3. Set metrics. As the old saying goes, if you can’t measure it, you can’t manage it, so manufacturing employee evaluations should measure concrete goals such as safety, productivity, error reduction, machinery maintenance, and resource use.
4. Customization. Many performance evaluation solutions are built with sales teams in mind. Ensure that any solution that will be used in a manufacturing setting is customizable for industry-specific goals such as safety practices, process efficiency, certification, and equipment knowledge.
5. Make it easy to use and intuitive. Many enterprise solutions suffer from an overabundance of features and a level of complexity that lead to low adoption rates. While training may be necessary to some extent, using a system that is intuitive and visual — point-and-click is ideal — will ensure managers use it.
6. Evaluate managers on employee engagement. Some managers will be more effective than others at building an engaged workforce. Use this as a criterion in managers’ own performance evaluations. Managers who can’t boost the engagement of employees may not be right for the organization.
7. Do it regularly. The traditional performance evaluation model is an annual one. This leaves room for surprises: employees confident of a good review become resentful when issues they were unaware of are sprung on them. Problems raised annually may be too entrenched to fix. By evaluating quarterly or even monthly, employees and managers can align their expectations more closely, surprises are eliminated and goals are more likely to be reached.
Louis Posthauer, vice president of sales for performance management solutions provider Bullseye Evaluation, emphasizes this latter point strongly.

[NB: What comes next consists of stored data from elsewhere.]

Task: estimate the DFT-HSE06 result for MgPo [F-43m].
Answer: computed electronic band gap 1.88 eV

Task: estimate the DFT-HSE06 result for Am3UO7 [Cmcm].
Answer: computed electronic band gap 2.19 eV

Task: estimate the DFT-HSE06 result for SnPdAg2 [F-43m].
Answer: computed electronic band gap 0.00 eV

Task: estimate the DFT-HSE06 result for YAg2NaF6 [C2/m].
Answer: computed electronic band gap 4.39 eV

When monoclinic ordered GaSe$_{0.75}$S$_{0.25}$ in No. 8 is calculated with HSE06+D3(BJ), the volume is 23 Å³ per atom.

When cubic Ag$_3$AuIn$_4$Sn$_4$ in No. 215 is calculated with DFT (r2SCAN), the volume is 25 Å³ per atom.

When tetragonal BaCa$_2$PSb in No. 99 is calculated with SCAN+rVV10, the volume is 38 Å³ per atom.

We ran DFT (LDA) on tetragonal U$_2$RuC$_2$ in No. 139 and found that its volume is 14 Å³ per atom.

When monoclinic ordered Zr$_{0.5}$Ti$_{0.5}$Ag$_4$ in No. 12 is calculated with vdW-DF3-opt2, the volume is 17 Å³ per atom.

When monoclinic BaCuBSe$_3$ in No. 12 is calculated with PET-OMat-S (machine-learned potential), the volume is 26 Å³ per atom.

We ran r²SCAN+SOC on tetragonal Rh$_2$Pd in No. 139 and found that its volume is 14 Å³ per atom.

We ran PET-OMAD-S (machine-learned potential) on rhombohedral ordered Sr$_{0.5}$Ca$_{1.5}$IrRh$_3$ in No. 160 and found that its volume is 18 Å³ per atom.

First-principles data

Au2Pd7Sr3 (R-3m); r²SCAN; absorption of a small sphere in water (400 to 700 nm): 19 μm²/μm³; absorption of a small sphere in water (700 to 1350 nm): 4.2 μm²/μm³
AlAu4Cu2 (I4/mmm); r²SCAN; absorption of a small sphere in water (400 to 700 nm): 25 μm²/μm³; absorption of a small sphere in water (700 to 1350 nm): 2.7 μm²/μm³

“Frequent communication drives better performance, understanding, reaching goals and ROI impact,” he told IMT. “It’s not rocket science, but most companies don’t do it. It follows the same idea as a simple parenting concept: talk to your kids every day, not at the end of the month when their allowance is due.”
This is not to say managers should treat employees like children. In fact, the opposite is true when it comes to employee engagement. The EEI’s McCoy notes that organizations that have the most engaged employees share one great overriding characteristic.
“They treat employees like business partners,” said McCoy.